## THE TASK
Below is a listing from which only part is wanted; return exactly the lines from the one with "We ran PBEsol" up to and including the one with "PBEsol gives C".
◇ ◇ ◇
Simulation summary

(0001)-oriented Y2Pd6B surface (space group R-3m, rhombohedral), d_slab = 18.5 Å
functional: optB88-vdW
calculated band gap: 0.00 eV

(110)-oriented Au5In2 surface (space group C2/c, monoclinic), d_slab = 9.6 Å
functional: HISS
calculated band gap: 0.00 eV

[HSE] Ni2Pt2GeSi (space group P4mm): calculated band gap E_g = 0.00 eV
[r²SCAN] silver copper titanium sulfide (AgCu2TiS4) (space group I-42m): calculated band gap E_g = 0.00 eV
[r²SCAN] Ba2SrGa2Sn2 (space group Immm): calculated band gap E_g = 0.00 eV
[HSE] potassium plutonium bromide (KPuBr5) (space group C2/c): calculated band gap E_g = 1.96 eV
[r2SCAN+rVV10] Ba-In-Bi compound BaIn6Bi2 (space group P4/mmm): calculated band gap E_g = 0.00 eV
[HSE] C12H16N2O4 (space group P2_1/c): calculated band gap E_g = 4.37 eV
[HSE] BaSrH2Cl2 (space group P4mm): calculated band gap E_g = 4.87 eV
[HSE] copper cobalt sulfide (CuCoS4) (space group P2_1/c): calculated band gap E_g = 0.00 eV
[r²SCAN] IrAsO4 (space group I4_1md): calculated band gap E_g = 0.00 eV
[HSE] cesium copper manganese chloride (CsCuMnCl5) (space group C2/c): calculated band gap E_g = 1.37 eV
[HSE] lithium silver bromide (LiAgBr4) (space group C2/c): calculated band gap E_g = 1.14 eV
[r²SCAN] Li3Ca2TaS6 (space group C2/m): calculated band gap E_g = 1.69 eV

First-principles data

DFT-LDA predicts that the (100) tetragonal ordered AlP0.4As0.6 surface (I-4m2) (7.9 Å film) has a calculated smallest direct gap of 1.677 eV.
r²SCAN predicts that a nitrogen-for-oxygen substitution in tetragonal CsOs2O6 (I41/amd) (1 in 24) has an a of 7.178 angstrom, a c lattice constant of 10.15 angstrom, an avg. dopant–NN distance (2 neighbors) of 1.779 angstrom and a volume change per atom of -0.027 %.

First-principles data

NbHf₄S₈Te₂ in No. 156 was studied in rVV10, where its K0 equals 38 GPa.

Simulation summary

BaCa2MgO8Si2 [#147], Ba 3d5/2 core-level photoemission | hybrid DFT (HSE06) | binding energy relative to the valence band maximum 772.90 eV
NbO5V [#62], V 2p core-level photoemission, reference: vanadium, in space group 229 | DFT (r2SCAN) | binding energy relative to the valence band maximum 514.43 eV | core-level shift (CLS) 2.33 eV | core-level shift in the initial-state approximation 0.52 eV | final-state contribution to the core-level shift 1.81 eV
CuAl3P2Se2 [P-4m2], Cu 2p3/2 core level | hybrid DFT (HSE06) | binding energy relative to the valence band maximum 929.48 eV
InGaN2 [Pmc21], Ga 2p3/2 core level | hybrid DFT (HSE06) | binding energy relative to the valence band maximum 1112.40 eV
α-As2Se3, As 3d5/2 core-level photoemission | hybrid DFT (HSE06) | binding energy relative to the valence band maximum 41.08 eV
CSi [#186], C 1s core-level photoemission, reference: graphite, in space group 194 | DFT (r2SCAN) | binding energy relative to the valence band maximum 281.58 eV | core-level shift (CLS) -2.82 eV | core-level shift in the initial-state approximation -2.68 eV | final-state contribution to the core-level shift -0.14 eV
ordered In0.875Al0.125P [#216], P 2p3/2 core-level photoemission | hybrid DFT (HSE06) | binding energy relative to the valence band maximum 127.69 eV
ordered Sb2Se2.25S0.75 [#2], Se 3d core-level photoemission, reference: 2H-NbSe2, in space group 194 | DFT (r2SCAN) | binding energy relative to the valence band maximum 53.22 eV | core-level shift (CLS) 0.12 eV | core-level shift in the initial-state approximation 0.00 eV | final-state contribution to the core-level shift 0.12 eV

Simulation summary

ωB97M-V//ωB97X-D3(BJ) predicts that gaseous Nb(OH) (name: hydroxoniobium) has a Nb 5s share of the orbital emptied by vertical ionization of 49 %, a Nb 4d share of the orbital emptied by vertical ionization of 38 %, a share of the orbital emptied by vertical ionization that lies outside the free atoms' occupied shells of 8 % and a root-mean-square radius of the orbital emptied by vertical ionization of 1.7 Å.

At the DFT (r2SCAN) level, CdSiAsP (I212121) shows a net spin moment of 0.0 Bohr magnetons per atom.
At the DFT (PBE) level, potassium tantalate (Fd-3m, no. 227) shows a computed minimum direct energy gap of 3.55 eV. Experiment gives KTaO3 (Pm-3m) a smallest direct gap of 4.35 eV (single crystal, spectroscopic ellipsometry).
At the r2SCAN+D3 level, OsOBr (Pmmn, no. 59) shows a ρ_calc of 8.84 g/cc, an E_hull (compound itself excluded from the hull) of 505 meV per atom and a DOS at EF of 0.39 per eV per atom.
According to r2SCAN+rVV10, Cs3Sc2Br9 (P-3m1) has an enthalpy of formation of -2.1 eV per atom.
According to DFT (PBE), LaNi2B3 (C2/m, no. 12) has a computed band-gap energy of 0.0 eV.
According to DFT (r2SCAN), Sr2Rh3CuP4 (P-4m2, no. 115) has a net spin moment of 0.0 Bohr magnetons per atom.
At the DFT (r2SCAN) level, Pd6GeSi2 (P-62m) shows a net spin moment of 0.0 Bohr magnetons per atom.
At the DFT (r2SCAN) level, CaCu2P2 (I4/mmm, no. 139) shows a ρ_calc of 4.90 g/cc, an E_hull (compound itself excluded from the hull) of 14 meV per atom, a cohesive energy (E_coh) of 3.98 eV per atom and a DOS at EF of 0.251 per eV per atom.
At the DD-r2SCANH level, BPS3 (P2_13, no. 198) shows an offset of the lowest direct gap above the band gap computed with DD-r²SCANH of 0.04 eV.
According to DFT (r2SCAN), Na3MnSe4 (I-43m, no. 217) has a computed band-gap energy of 0.6 eV.
At the DFT (r2SCAN) level, AgHg2InS4 (Cm) shows a volume of 25 Å3/atom.
According to DFT (r2SCAN), the ScNi (211) surface (Pm-3m, no. 221) (spin polarization neglected) has an electron work function of 3.3 eV.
Calculated properties

HfNbTiGeO$_8$ (P222, orthorhombic) by MACE-MPA-0 (machine-learned potential) (remark: doubtful: the cell and its end members may not have kept one structure) => E$_{mix}$ (ref. HfNbTi$_2$O$_8$ and HfNbGe$_2$O$_8$, both P422) -19.68 meV atom⁻¹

DFT results

At the hybrid DFT (HSE06) level, C15H15Hf (P63/m) shows a calculated E_g (direct) of 3.15 eV and a calculated energy gap including spin-orbit interaction of 2.00 eV.
At the hybrid DFT (HSE06) level, Sr3LaCo4O12 (Pm) shows a calculated E_g (direct) of 2.15 eV.
At the hybrid DFT (HSE06) level, Na2O2·8H2O (No. 15) shows a calculated E_g (direct) of 5.63 eV and a calculated energy gap including spin-orbit interaction of 5.61 eV.
At the hybrid DFT (HSE06) level, LiNa2Sb (No. 194) shows a calculated E_g (direct) of 1.36 eV, a calculated energy gap including spin-orbit interaction of 1.17 eV and a calculated lowest direct energy gap with spin–orbit effects of 1.17 eV.
At the hybrid DFT (HSE06) level, C28H40Cl4N2Nb (No. 1) shows a calculated E_g (direct) of 1.92 eV.
At the hybrid DFT (HSE06) level, K2SCl4 (No. 139) shows a calculated E_g (direct) of 3.51 eV and a calculated energy gap including spin-orbit interaction of 3.43 eV.
According to r2SCAN+U, MnBO3 (R-3) has a calculated E_g (direct) of 0.98 eV.
According to hybrid DFT (HSE06), Li3MgNi3O8 (P1) has a calculated E_g (direct) of 2.15 eV.
According to r2SCAN+rVV10, SnIn2CdBr6 (No. 99) has a calculated E_g (direct) of 2.24 eV and a calculated energy gap including spin-orbit interaction of 1.26 eV.
According to hybrid DFT (HSE06), MgSn2O2(PO4)2 (Fdd2) has a calculated E_g (direct) of 4.78 eV, a calculated energy gap including spin-orbit interaction of 4.78 eV and a calculated lowest direct energy gap with spin–orbit effects of 4.78 eV.
According to hybrid DFT (HSE06), gittinsite (ZrCaSi2O7) has a calculated E_g (direct) of 6.61 eV and a calculated energy gap including spin-orbit interaction of 6.59 eV.
At the hybrid DFT (HSE06) level, NdSO5H (No. 14) (remark: 4f levels left out) shows a calculated E_g (direct) of 7.63 eV.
| Compound | Symmetry | Case | Method | Remark | Result |
|---|---|---|---|---|---|
| intermetallic AlWCo4 | F-43m | - | PBEsol | - | energy of formation -0.10 eV per atom |
| hafnium vanadium selenide HfVSe4 | Pc | - | PBEsol | - | density 7.156 g/cm³; mean distance to the nearest neighbour 2.528 Å; lattice constant a 6.206 Å; lattice constant b 6.327 Å; lattice constant c 6.531 Å; β of the conventional cell 99.26 ° |
| MnFeTe2 | P-3m1 | +1% uniaxial strain along [0001] | LDA | - | mean Fermi velocity 2.947 10⁵ m/s; largest spin moment on one atom 3.422 μB |
| cobalt platinum silicide CoPt3Si4 | Pm | +0.5% biaxial strain in the (001) plane | PBEsol | - | volume 14.0 Å³ per atom |
| AlGa3P3As | Cm | +3% uniaxial strain along [010] | WC | - | volume 21.4 Å³ per atom |
| cadmium zinc sulfide Cd3ZnS4 | P-43m | - | PBE+D3 | without LO-TO splitting | top optical phonon 310 cm⁻¹ |
| MnIO4 | Pnma | - | r2SCAN | - | largest spin moment on one atom 3.770 μB |
| TaTiGeSi3 | C2 | - | revTPSS | - | density of states within about 0.2 eV of the Fermi level 0.273 states/eV per atom |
Simulation summary

rock-salt MgO, -2% uniaxial strain along [001]; optPBE-vdW; total energy per atom referenced to zero strain 3.263 meV atom⁻¹; uniaxial stress (tension positive) -5.457 GPa
F6 Ge1 Sr1 [Fm-3m, No. 225], +2.4% biaxial strain in the (111) plane, other dimensions held; r²SCAN; total energy per atom referenced to zero strain 7.183 meV atom⁻¹; average in-plane normal stress (+ tensile, − compressive) 2.434 GPa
PbSnSe$_3$ (Amm2) | WC (remark: doubtful: the cells may differ in a second way, such as a distortion that only some of them made, so their differences needn't come from the stated change) | density of states within about 0.2 eV of the Fermi energy 0.201 states/eV per atom
BaCuGe$_2$ (R$\bar{3}$m) | BLYP | density of states within about 0.2 eV of the Fermi energy 0.421 states/eV per atom | average Fermi velocity 6.046 10⁵ m/s
Y$_2$Rh$_2$Co (Immm), at 15 GPa | MS1 | density of states within about 0.2 eV of the Fermi energy 0.575 states/eV per atom | near-E$_F$ spin polarization -10.83 % | largest local magnetic moment (spin contribution) 1.749 μB
Hf$_2$ZrCo (Cmc2$_1$), under uniaxial strain of -2.4% in the [100] direction | HISS | density of states within about 0.2 eV of the Fermi energy 0.705 states/eV per atom | energy difference ΔE with respect to the unstrained lattice 8.571 meV atom⁻¹ | axial stress under uniaxial loading (tensile positive) -5.930 GPa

Calculated properties

PBEsol gives a Sn-on-Al substitution (SnAl) (site 2 of 3) in monoclinic GaAlN2 [Cm] (dopant: Sn, 11.1%) a cell length a of 11.70 Å, a b-axis length of 3.174 Å, a cell parameter along the c axis of 7.538 Å, a mean dopant–neighbour distance over the 4 closest atoms of 2.114 Å and a relative change in volume per atom of 3.121 %.
PBEsol gives the (111) surface of L12 Fe3Pt [Pm-3m] (8.5 Å film) a mean nearest-neighbour (NN) spacing of 2.568 Å, a slab thickness between the outermost nuclei of 6.362 Å and a separation of the closest pair of atoms of 2.542 Å.
MS2 gives a trigonal In3PAsSb(11-20) slab [P3m1] (film thickness 4.3 Å) an ionization energy of 5.18 eV.
mBJ gives Sb substituting for Mg in MgCd2Se3 [P21] (1 in 4) a net spin magnetic moment per cell of 1 Bohr magnetons and a highest spin magnetic moment among all atomic sites of 0.330 Bohr magnetons.
vdW-DF predicts that a neutral Cd vacancy defect (VCd) (site 2 of 2) in monoclinic Cd2Zn3S4Se [Cm] (30-atom supercell) (remark: doubtful: the moment doesn't fit the electron count, so bands are partly filled on this k-mesh) has a net spin magnetic moment per cell of 1.181 Bohr magnetons and a highest spin magnetic moment among all atomic sites of 0.273 Bohr magnetons.
LDA gives an orthorhombic WCu(110) slab [Cmme] (film thickness 10.2 Å) a calculated Eg of 0.00 eV.
PBEsol gives a β-Co(001) slab (film thickness 5.2 Å) a surface energy of 3.03 J/m². Experiment gives Co (Fm-3m) a mean surface energy of 2.282 J/m² (high temperature, near melting point).
PBE+D3(BJ) predicts that cubic KF [Fm-3m] has a calculated minimum direct energy gap of 6.315 eV. In the lab, it shows a band gap of 10.8 eV.
SevenNet-l3i5 (machine-learned potential) predicts that monoclinic YNbO4 [P2_1] has a lowest zone-centre optic mode frequency (negative when imaginary) of 79.54 cm⁻¹.
HSEsol predicts that a hexagonal Li2MgPb(0001) slab [P6_3/mmc] (film thickness 4.3 Å) has a calculated Eg of 0.73 eV.
PET-MAD-S 1.6+D3(BJ) (machine-learned potential) predicts that trigonal ZnSiN2 [P3m1] (remark: without LO-TO splitting) has a highest Γ-point phonon frequency of 1031 cm⁻¹.
PBE gives a cubic YB6(111) slab [Pm-3m] (film thickness 11.8 Å) a surface energy of 1.35 J/m².
r2SCAN+D3(BJ) predicts that trigonal HfSeS [P3m1] has a cell length a of 3.687 Å and a cell parameter along the c axis of 12.19 Å.
PBE predicts that a tetragonal SnSb(100) slab [P4/mmm] (film thickness 9.3 Å) has an electron work function of 4.06 eV.
PBEsol predicts that a (001) film of CdIn2 (about 8 Å thick ({111} on the underlying cubic axes), with Ga for the outermost In) has a mean nearest-neighbour (NN) spacing of 2.984 Å, a z_max − z_min of the atomic positions of 4.625 Å and a nearest-neighbour distance from a substitution site to the rest of the slab of 2.984 Å.
PBE predicts that V substituting for Zr in AlZr [P-6m2] (1 in 18) has a ΔE_sub of 0.57 eV.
Simulation summary

Q: What does PET-OMAD-S+D3(BJ) (machine-learned potential) give for substitutional Se on the S site (2-fold site) in orthorhombic SbAsS3 (space group Pnma) (substituted fraction x = 1/24)?
A: The energy of substitution is 0.34 eV.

{"formula": "SbZnZr2", "sg": "P21/m, monoclinic", "xc": "DFT-r2SCAN", "reflectivity (450 nm) [%]": 44, "reflectivity (550 nm) [%]": 45, "reflectivity (633 nm) [%]": 45, "reflectivity (650 nm) [%]": 45}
Computed values

We ran r²SCAN on AlAsO4 (aluminum orthoarsenate) [F-43m] and found that its computed band gap Eg is 4.95 eV.
We ran PBEsol on CaMgAgAuCd [C2221] and found that its E_f is -0.39 eV atom⁻¹.
When Tl2SeBr6 [I4/m] is calculated with r²SCAN (remark: doubtful), the harmonic mean of the directional hole effective masses is 1.528 mₑ.
When TiNbGa2 [P4/mmm] is calculated with PET-OMAD-S (machine-learned potential), the cell volume per atom is 15.5 A^3/atom.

* HfSnO4 (R-3m, #166): TPSS hole mass (harmonic mean over directions) 1.090 m_e
* InGaAl2O6 (P-3m1, #164): SCAN hole mass (harmonic mean over directions) 1.500 m_e
* Al3As2Sb (Pm, #6): AM05 hole mass (harmonic mean over directions) 0.213 m_e
* WMoO6 (Amm2, #38), +3% uniaxial strain along [010]: PBE (remark: doubtful) hole mass (harmonic mean over directions) 1.728 m_e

DFT results

PBEsol gives C substituting for N (site 2 of 4) in Sc6InN7 [C2/m] (1 in 14) a length of lattice vector a of 13.93 Å, a lattice parameter b of 3.188 Å, a lattice parameter c of 7.799 Å, an average distance from the dopant site to its 6 nearest neighbors of 2.261 Å and a relative change in volume per atom of 0.789 %.
LDA predicts that a neutral S_C center in Al₂CS [R3m] (28-atom host supercell, chemical potentials taken from the elemental phases) (remark: doubtful: it includes the strain energy of another functional's geometry) has a formation energy of -1.48 eV.
rSCAN gives zinc-blende HgSe (110) (6.5 Å thick) (remark: doubtful: it includes the strain energy of another functional's geometry) a surface energy of 0.23 J/m^2.
PBE predicts that a Hf_Zr center in ZrNbC₂ [P4/mmm] (1 out of 8) has a length of lattice vector a of 3.245 Å, a lattice parameter c of 4.581 Å, an average distance from the dopant site to its 6 nearest neighbors of 2.280 Å and a relative change in volume per atom of -0.250 %.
◇ ◇ ◇
## WRITTEN SOLUTION
We ran PBEsol on CaMgAgAuCd [C2221] and found that its E_f is -0.39 eV atom⁻¹.
When Tl2SeBr6 [I4/m] is calculated with r²SCAN (remark: doubtful), the harmonic mean of the directional hole effective masses is 1.528 mₑ.
When TiNbGa2 [P4/mmm] is calculated with PET-OMAD-S (machine-learned potential), the cell volume per atom is 15.5 A^3/atom.

* HfSnO4 (R-3m, #166): TPSS hole mass (harmonic mean over directions) 1.090 m_e
* InGaAl2O6 (P-3m1, #164): SCAN hole mass (harmonic mean over directions) 1.500 m_e
* Al3As2Sb (Pm, #6): AM05 hole mass (harmonic mean over directions) 0.213 m_e
* WMoO6 (Amm2, #38), +3% uniaxial strain along [010]: PBE (remark: doubtful) hole mass (harmonic mean over directions) 1.728 m_e

DFT results

PBEsol gives C substituting for N (site 2 of 4) in Sc6InN7 [C2/m] (1 in 14) a length of lattice vector a of 13.93 Å, a lattice parameter b of 3.188 Å, a lattice parameter c of 7.799 Å, an average distance from the dopant site to its 6 nearest neighbors of 2.261 Å and a relative change in volume per atom of 0.789 %.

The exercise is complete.